::: PASSAGE :::

Mistakes are the best teachers. One does not learn from success. It is desirable to learn vicariously from other people’s failures, but it gets much more firmly seared in when they are your own. — Mohnish Pabrai

Some of life’s mistakes are more costly than others. One may not rear its ugly head until many years down the road, while another is capable of delivering an immediate knockout punch. Money mistakes are able to do both.

Odds are you’ve made some pretty good money decisions, and you’ve made costly mistakes as well. Nobody is immune from mistakes. None of us are smart enough, lucky enough or insightful enough to completely eliminate mistakes from our lives.

But you can take steps to improve yourself as a money steward and investor, and elevate the state of your overall financial wellness by minimizing the frequency and severity of your mistakes, learning important lessons from them and correcting course as necessary.

Not taking the free money.

As a thirty-six-year Certified Financial Planner professional and financial coach, it’s always stunned me when I run into those people who reject free money.

First, let’s examine a very simple concept as illustrated by this brief discourse:

Person A: “Can I give you free money?”

Person B: “No.”

It seems that we may be able to draw two conclusions from this exchange: Person A is either generous or has an agenda, and Person B is probably a jughead.

The good news is that there is a Person A: it’s your employer who offers you participation in an employer-sponsored 401(k) plan, and may additionally offer an employer match to your employee contributions. 

There are now more than $30 Trillion in U.S. retirement assets, with 401(k) plans holding nearly $6 Trillion of that total. That’s a near doubling of 401(k) assets since 2010. While many people love these plans, according to the U.S. Census Bureau, only a third of all Americans are taking advantage of the free money. Two thirds are rejecting free money? They’re missing the lay up. They may be jugheads!

Okay, you may be thinking that some people need every cent of their paychecks to live on, and cannot afford to make 401(k) contributions. Maybe so, but it seems that just about everybody can budget their way into a position that allows them to get some free money, if not the max.

:::

» WORK TO BE COMPLETED
Check the following statements against the passage on money mistakes. For each one, answer yes if it agrees with the passage or no if it does not, and quote the words that decide it.
1. The author has been a Certified Financial Planner professional for twenty-six years.
2. 401(k) plans hold nearly $6 Trillion of U.S. retirement assets.
3. Some people are immune from mistakes.

::: SUPPLIED DATA :::

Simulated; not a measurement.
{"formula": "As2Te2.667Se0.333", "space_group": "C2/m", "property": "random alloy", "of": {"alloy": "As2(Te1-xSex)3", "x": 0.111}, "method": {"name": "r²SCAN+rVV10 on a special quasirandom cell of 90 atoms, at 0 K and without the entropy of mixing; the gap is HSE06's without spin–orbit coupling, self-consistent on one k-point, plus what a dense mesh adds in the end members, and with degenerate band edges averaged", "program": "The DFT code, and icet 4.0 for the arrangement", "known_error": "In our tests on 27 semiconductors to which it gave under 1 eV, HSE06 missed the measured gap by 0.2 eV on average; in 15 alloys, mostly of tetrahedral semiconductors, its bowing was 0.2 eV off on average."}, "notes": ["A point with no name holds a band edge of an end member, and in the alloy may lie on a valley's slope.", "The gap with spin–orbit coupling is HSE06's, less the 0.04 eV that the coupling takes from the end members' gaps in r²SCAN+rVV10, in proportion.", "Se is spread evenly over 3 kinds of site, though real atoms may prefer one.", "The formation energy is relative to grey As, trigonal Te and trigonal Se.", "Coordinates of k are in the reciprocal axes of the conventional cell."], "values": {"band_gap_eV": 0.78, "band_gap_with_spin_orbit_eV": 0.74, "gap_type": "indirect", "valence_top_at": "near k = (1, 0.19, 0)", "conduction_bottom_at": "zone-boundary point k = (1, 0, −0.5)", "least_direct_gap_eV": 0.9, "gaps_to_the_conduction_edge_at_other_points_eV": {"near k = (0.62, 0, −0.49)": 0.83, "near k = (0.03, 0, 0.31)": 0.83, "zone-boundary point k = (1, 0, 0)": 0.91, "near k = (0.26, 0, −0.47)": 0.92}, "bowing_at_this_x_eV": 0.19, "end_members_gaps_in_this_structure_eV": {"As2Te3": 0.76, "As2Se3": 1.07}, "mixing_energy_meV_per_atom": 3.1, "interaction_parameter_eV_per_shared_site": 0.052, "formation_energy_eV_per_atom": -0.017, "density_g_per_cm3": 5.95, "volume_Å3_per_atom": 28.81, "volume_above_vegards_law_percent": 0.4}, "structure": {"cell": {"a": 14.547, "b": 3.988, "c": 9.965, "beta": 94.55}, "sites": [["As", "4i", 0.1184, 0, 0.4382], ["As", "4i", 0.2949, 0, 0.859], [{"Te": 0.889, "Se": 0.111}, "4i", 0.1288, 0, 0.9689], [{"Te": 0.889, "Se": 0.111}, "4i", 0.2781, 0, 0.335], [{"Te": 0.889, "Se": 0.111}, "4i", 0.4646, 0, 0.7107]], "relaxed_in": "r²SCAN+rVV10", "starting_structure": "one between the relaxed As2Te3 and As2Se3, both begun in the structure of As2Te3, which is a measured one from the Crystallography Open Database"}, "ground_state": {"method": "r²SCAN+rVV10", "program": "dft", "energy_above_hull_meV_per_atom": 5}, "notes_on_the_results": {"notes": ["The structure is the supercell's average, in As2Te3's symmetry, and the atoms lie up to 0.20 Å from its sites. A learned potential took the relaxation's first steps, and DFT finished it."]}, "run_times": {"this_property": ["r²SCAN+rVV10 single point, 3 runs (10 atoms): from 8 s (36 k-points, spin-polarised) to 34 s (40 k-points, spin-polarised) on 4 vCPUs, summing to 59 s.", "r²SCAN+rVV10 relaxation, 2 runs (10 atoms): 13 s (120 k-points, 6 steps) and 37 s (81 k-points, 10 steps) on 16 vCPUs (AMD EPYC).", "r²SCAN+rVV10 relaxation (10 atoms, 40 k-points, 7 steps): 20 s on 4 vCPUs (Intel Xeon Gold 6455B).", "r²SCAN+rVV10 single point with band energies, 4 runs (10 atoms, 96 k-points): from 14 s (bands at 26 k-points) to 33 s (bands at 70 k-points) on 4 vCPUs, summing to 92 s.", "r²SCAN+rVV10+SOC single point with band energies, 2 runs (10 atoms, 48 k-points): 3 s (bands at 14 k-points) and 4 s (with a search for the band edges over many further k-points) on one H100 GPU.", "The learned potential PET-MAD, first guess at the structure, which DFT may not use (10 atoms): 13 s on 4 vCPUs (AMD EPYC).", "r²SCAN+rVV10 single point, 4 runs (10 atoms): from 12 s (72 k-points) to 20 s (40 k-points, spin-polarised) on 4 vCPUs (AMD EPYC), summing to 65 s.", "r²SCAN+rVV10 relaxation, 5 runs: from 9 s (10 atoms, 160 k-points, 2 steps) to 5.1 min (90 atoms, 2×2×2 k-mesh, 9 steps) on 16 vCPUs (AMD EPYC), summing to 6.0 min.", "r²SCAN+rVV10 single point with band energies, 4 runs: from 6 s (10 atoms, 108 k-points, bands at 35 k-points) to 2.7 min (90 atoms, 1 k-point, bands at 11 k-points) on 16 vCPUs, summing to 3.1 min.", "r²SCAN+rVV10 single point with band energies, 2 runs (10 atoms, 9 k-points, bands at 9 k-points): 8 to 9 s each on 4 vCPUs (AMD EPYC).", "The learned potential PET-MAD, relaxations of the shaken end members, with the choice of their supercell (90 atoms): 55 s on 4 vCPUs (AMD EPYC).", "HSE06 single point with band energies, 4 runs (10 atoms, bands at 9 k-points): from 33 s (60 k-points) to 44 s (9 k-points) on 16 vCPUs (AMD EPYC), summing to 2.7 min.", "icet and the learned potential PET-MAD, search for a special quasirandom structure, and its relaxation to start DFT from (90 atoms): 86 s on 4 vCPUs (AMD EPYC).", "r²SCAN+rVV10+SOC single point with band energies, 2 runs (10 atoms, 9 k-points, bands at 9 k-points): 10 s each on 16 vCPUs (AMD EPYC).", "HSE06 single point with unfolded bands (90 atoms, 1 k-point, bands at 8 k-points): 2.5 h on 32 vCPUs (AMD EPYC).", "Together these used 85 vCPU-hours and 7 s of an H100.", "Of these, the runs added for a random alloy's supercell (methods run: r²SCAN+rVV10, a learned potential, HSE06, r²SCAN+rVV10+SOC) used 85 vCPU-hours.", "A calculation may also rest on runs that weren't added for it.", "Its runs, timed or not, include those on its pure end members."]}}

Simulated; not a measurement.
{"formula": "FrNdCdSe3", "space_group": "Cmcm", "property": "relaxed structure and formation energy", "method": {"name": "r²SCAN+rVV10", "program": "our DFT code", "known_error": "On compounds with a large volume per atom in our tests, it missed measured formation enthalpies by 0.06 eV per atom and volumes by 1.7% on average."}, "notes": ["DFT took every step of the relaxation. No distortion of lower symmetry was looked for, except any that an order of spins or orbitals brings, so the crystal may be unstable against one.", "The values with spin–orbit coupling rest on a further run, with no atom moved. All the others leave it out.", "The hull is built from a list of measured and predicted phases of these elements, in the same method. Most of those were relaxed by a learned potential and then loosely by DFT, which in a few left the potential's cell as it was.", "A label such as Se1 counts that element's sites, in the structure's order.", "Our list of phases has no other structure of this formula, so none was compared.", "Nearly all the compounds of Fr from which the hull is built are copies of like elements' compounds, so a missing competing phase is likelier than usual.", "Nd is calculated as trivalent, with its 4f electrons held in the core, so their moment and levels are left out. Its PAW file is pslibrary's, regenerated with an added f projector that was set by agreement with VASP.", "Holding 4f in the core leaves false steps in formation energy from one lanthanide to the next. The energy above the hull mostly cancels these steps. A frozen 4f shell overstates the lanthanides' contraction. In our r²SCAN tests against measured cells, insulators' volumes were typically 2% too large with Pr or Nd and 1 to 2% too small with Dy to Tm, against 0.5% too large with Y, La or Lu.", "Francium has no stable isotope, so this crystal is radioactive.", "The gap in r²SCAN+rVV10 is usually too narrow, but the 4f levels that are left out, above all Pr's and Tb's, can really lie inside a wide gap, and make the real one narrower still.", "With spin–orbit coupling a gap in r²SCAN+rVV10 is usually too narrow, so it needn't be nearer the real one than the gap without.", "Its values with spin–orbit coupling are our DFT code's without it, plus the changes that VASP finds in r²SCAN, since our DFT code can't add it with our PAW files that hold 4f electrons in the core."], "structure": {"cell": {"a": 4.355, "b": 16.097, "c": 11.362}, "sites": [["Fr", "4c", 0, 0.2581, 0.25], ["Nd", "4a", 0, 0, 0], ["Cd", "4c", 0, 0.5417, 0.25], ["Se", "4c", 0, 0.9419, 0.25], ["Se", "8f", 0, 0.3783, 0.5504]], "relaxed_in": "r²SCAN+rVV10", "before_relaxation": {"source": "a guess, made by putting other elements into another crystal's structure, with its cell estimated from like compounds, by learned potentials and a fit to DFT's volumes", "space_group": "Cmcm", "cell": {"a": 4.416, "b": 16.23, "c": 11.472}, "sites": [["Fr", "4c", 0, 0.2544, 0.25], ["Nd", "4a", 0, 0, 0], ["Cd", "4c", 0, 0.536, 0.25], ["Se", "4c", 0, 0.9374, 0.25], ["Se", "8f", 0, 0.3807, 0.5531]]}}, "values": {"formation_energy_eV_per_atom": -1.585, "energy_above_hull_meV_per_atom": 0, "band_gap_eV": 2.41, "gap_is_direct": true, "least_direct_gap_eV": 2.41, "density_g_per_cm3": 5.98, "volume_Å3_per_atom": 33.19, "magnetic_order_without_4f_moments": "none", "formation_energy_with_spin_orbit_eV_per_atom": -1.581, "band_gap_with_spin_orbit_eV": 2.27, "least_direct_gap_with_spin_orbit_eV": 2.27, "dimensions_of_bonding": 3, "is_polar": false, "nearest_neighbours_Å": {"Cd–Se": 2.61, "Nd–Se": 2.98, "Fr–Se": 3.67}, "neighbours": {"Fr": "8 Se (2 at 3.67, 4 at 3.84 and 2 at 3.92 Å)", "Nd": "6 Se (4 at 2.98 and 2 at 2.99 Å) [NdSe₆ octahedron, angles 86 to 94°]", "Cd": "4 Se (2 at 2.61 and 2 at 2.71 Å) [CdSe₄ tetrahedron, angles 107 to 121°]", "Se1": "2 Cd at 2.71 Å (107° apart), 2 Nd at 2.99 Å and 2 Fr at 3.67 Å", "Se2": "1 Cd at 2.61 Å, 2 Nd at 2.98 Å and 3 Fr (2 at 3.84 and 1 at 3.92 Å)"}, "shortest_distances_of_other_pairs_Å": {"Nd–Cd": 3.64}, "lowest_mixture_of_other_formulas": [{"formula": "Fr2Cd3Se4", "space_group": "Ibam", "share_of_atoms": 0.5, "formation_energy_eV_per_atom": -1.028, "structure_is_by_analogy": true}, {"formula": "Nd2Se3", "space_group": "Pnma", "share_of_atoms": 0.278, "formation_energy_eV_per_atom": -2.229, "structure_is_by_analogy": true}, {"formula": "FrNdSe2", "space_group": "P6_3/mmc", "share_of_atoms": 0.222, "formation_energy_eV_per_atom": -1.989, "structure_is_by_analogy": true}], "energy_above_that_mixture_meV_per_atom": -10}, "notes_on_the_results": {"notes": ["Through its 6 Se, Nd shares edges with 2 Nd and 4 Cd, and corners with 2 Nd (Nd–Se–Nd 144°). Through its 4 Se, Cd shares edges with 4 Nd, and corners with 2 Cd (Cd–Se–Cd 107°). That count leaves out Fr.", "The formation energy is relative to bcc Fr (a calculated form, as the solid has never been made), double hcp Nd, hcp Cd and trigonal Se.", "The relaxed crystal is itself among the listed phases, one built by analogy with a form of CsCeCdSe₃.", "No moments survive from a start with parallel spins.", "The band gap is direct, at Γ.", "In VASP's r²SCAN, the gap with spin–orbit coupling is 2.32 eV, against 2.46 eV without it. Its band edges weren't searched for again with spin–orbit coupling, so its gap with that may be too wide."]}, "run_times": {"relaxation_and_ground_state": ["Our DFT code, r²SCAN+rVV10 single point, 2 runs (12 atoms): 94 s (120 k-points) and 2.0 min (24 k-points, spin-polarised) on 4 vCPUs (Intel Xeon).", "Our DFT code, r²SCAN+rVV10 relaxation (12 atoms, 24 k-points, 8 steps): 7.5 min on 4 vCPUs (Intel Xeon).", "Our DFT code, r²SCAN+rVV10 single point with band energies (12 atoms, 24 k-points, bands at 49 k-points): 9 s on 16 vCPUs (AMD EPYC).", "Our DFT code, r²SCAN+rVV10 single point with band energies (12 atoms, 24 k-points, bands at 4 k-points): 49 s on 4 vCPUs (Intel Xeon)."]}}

:::

» ANSWER TO THE PROBLEM
1. No: "As a thirty-six-year Certified Financial Planner professional and financial coach"
2. Yes: "with 401(k) plans holding nearly $6 Trillion of that total"
3. No: "Nobody is immune from mistakes."